European countries who joined a “coalition of the willing” to back Ukraine agreed at a meeting last week that at least one of their leaders should engage with Russia at some stage, Stubb told reporters in Helsinki.
“My personal preference would be that our representatives of the Coalition of the Willing would be doing that. In other words France or the United Kingdom,” he said.
Finland is part of the European coalition that has vowed to continue supporting Ukraine’s army, in response to European concern that the U.S. no longer represents a bulwark of support for Ukraine’s three-year-old fight against Russian invasion.
Stubb said any effort to approach Russia should be closely coordinated.

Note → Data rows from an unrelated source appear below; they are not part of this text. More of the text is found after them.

Simulation summary

## Ca₅MgAg₄ [P4/mmm]
r2SCAN results
average Bader volume of Ca: 15.7 Å3
average Bader volume of Mg: 40.5 Å3
average Bader volume of Ag: 35.8 Å3

## Sr₂Zn₃AlGe₄ [P4̄m2]
r2SCAN results
remark: metallic, and in good metals electrons carry most of the heat
bulk-to-shear modulus ratio: 1.80
speed of sound (longitudinal): 4.48 km s⁻¹
shear wave velocity: 2.53 km s⁻¹
Debye velocity: 2.82 km s⁻¹
Debye temperature θD: 306 K
minimal lattice thermal conductivity (k_min): 0.71 W/m·K

## Sc2AuGa [P4/mmm]
r2SCAN results
R(450 nm): 45 %
R(550 nm): 51 %
R(633 nm): 54 %
R(650 nm): 55 %

## EuBe₃O₄ [P6̄2c]
r2SCAN results
formation energy relative to the convex hull: 25 meV per atom
cohesive energy per atom: 6.08 eV/atom
ρ_calc: 5.00 g/cm^3

## Ag₃F₄ [P6₃/m]
r2SCAN results
average spin moment per Ag atom including induced moments: 0.30 μB

## ordered Hf₀.₅Ti₀.₅Si₂ [Amm2]
r2SCAN results
elastic stiffness constant C11: 315 GPa
elastic stiffness constant C12: 95.0 GPa
elastic stiffness constant C13: 68.2 GPa
elastic stiffness constant C22: 271 GPa
elastic stiffness constant C23: 74.4 GPa
elastic stiffness constant C33: 189 GPa

## Y₃RhPt₂ZnSn₂ [Amm2]
r2SCAN results
ρλ figure of merit along the worst transport axis: 27.0 ×10⁻¹⁶ Ω m²

## beta-LiErO₂
r2SCAN results
average Bader volume of Li: 3.4 Å3
average Bader volume of Er: 12.8 Å3
average Bader volume of O: 16.8 Å3

## ZnSn [P6₃/mmc]
r2SCAN results
density of states at the Fermi level with spin-orbit coupling: 0.38 per eV per atom

## Li₂MnV(PO₄)₂(OH)₂ [P1̄]
r2SCAN+U results
per-atom electron population of the occupied Mn(3d) states: 4.9
centroid of the occupied Mn 3d PDOS (E_VBM = 0): -4.13 eV
per-atom electron population of the occupied V(3d) states: 3.0
centroid of the occupied V 3d PDOS (E_VBM = 0): -2.07 eV
per-atom electron population of the occupied H(1s) states: 0.3
centroid of the occupied H 1s PDOS (E_VBM = 0): -7.20 eV

## AgPSe₄ [C2/c]
r2SCAN+SOC results
SOC-induced valence-band spin splitting: 0.00 meV
k-linear spin-splitting coefficient of the valence band: 0.00 eV Å
energy separation of the spin-split conduction bands: 0.00 meV
conduction-band spin-splitting coefficient α: 0.00 eV Å

## BiMnFeCmO₆ [P2₁]
r2SCAN+U results
total magnetization: 0.00 μB per formula unit

## Ni2Rh3Ir2 [P-1]
r2SCAN results
plasma frequency: 4.67 eV
rms electron group velocity at EF: 2.89 ×10⁵ m/s
product of electrical resistivity ρ and carrier mean free path λ: 7.36 ×10⁻¹⁶ Ω m²
plasma frequency along the direction where it is lowest: 4.23 eV
plasma frequency along the direction where it is highest: 4.99 eV
ρλ along the most favorable axis: 6.55 ×10⁻¹⁶ Ω m²

## La₂PtAl₆Si₄ [R3̄m]
r2SCAN results
per-atom electron population of the occupied Al(3p) states: 1.9
DOS-weighted average of E − EF over occupied Al 3p states: -4.30 eV
per-atom electron population of the occupied Si(3p) states: 3.1
DOS-weighted average of E − EF over occupied Si 3p states: -3.04 eV

## C₈H₈Br₂F₂ [P2₁/c]
r2SCAN+rVV10 results
elastic stiffness constant C11: 17.5 GPa
elastic stiffness constant C12: 9.1 GPa
elastic stiffness constant C13: 8.6 GPa
elastic stiffness constant C22: 18.0 GPa
elastic stiffness constant C23: 12.2 GPa
elastic stiffness constant C33: 11.5 GPa

## Sc2(SeO4)3 [P21/c]
r2SCAN results
Se–O nearest-neighbor distance: 1.63 Å
Sc–O nearest-neighbor distance: 2.06 Å

## Sc₅Ga₃ [C2/m]
r2SCAN results
plasma frequency: 1.59 eV
rms electron group velocity at EF: 1.55 ×10⁵ m/s
product of electrical resistivity ρ and carrier mean free path λ: 33.4 ×10⁻¹⁶ Ω m²
plasma frequency along the direction where it is lowest: 1.13 eV
plasma frequency along the direction where it is highest: 2.02 eV
ρλ along the most favorable axis: 22.1 ×10⁻¹⁶ Ω m²

## BaYAgSe₃ [Cmcm]
r2SCAN+rVV10 results
elastic stiffness constant C44: 15.1 GPa
elastic stiffness constant C55: 27.7 GPa
elastic stiffness constant C66: 38.4 GPa

## Ba4ZnTiTa2O12 [I41/amd]
r2SCAN results
E(VB) − E(VB−1): 0.00 eV

## PdIrTe₆ [R3̄]
r2SCAN+rVV10 results
electronic DOS at the Fermi energy: 0.49 per eV per atom

## Sr₂Rh₄SnGe₃ [P4̄m2]
r2SCAN results
Vzz(Sr): 2.13 ×10²¹ V/m²
ηQ(Sr): 0.30
magnitude of CQ(Sr): 15.7 MHz
Sr NQR frequency ν_NQR (highest line): 2.60 MHz
Vzz(Sn): -13.6 ×10²¹ V/m²
ηQ(Sn): 0.00

## Rb₃Tl₃GeO₈ [R3̄m]
r2SCAN+SOC results
SOC-induced valence-band spin splitting: 0.00 meV
k-linear spin-splitting coefficient of the valence band: 0.00 eV Å
energy separation of the spin-split conduction bands: 0.00 meV
conduction-band spin-splitting coefficient α: 0.00 eV Å

## Cd₂(HF₂)(PF₆)F₂ [P1̄]
r2SCAN results
average electron effective mass: 0.55 m₀

## Co2Al9 [P21/c]
r2SCAN results
ΔEf: -0.3 eV/atom
observed: formation enthalpy -330 kJ/mol, or -0.31 eV/atom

Finland, which shares a 1,300-km (800-mile) border with Russia, has been a staunch supporter of Ukraine and joined the NATO military alliance in 2023 in response to Russia’s 2022 invasion. Moscow at the time cast the move as a dangerous and historic mistake.
The Kremlin said earlier this week that President Vladimir Putin was open to the idea of restoring relations between Finland and Russia, which it accused Helsinki of reducing to “nearly zero” by joining NATO.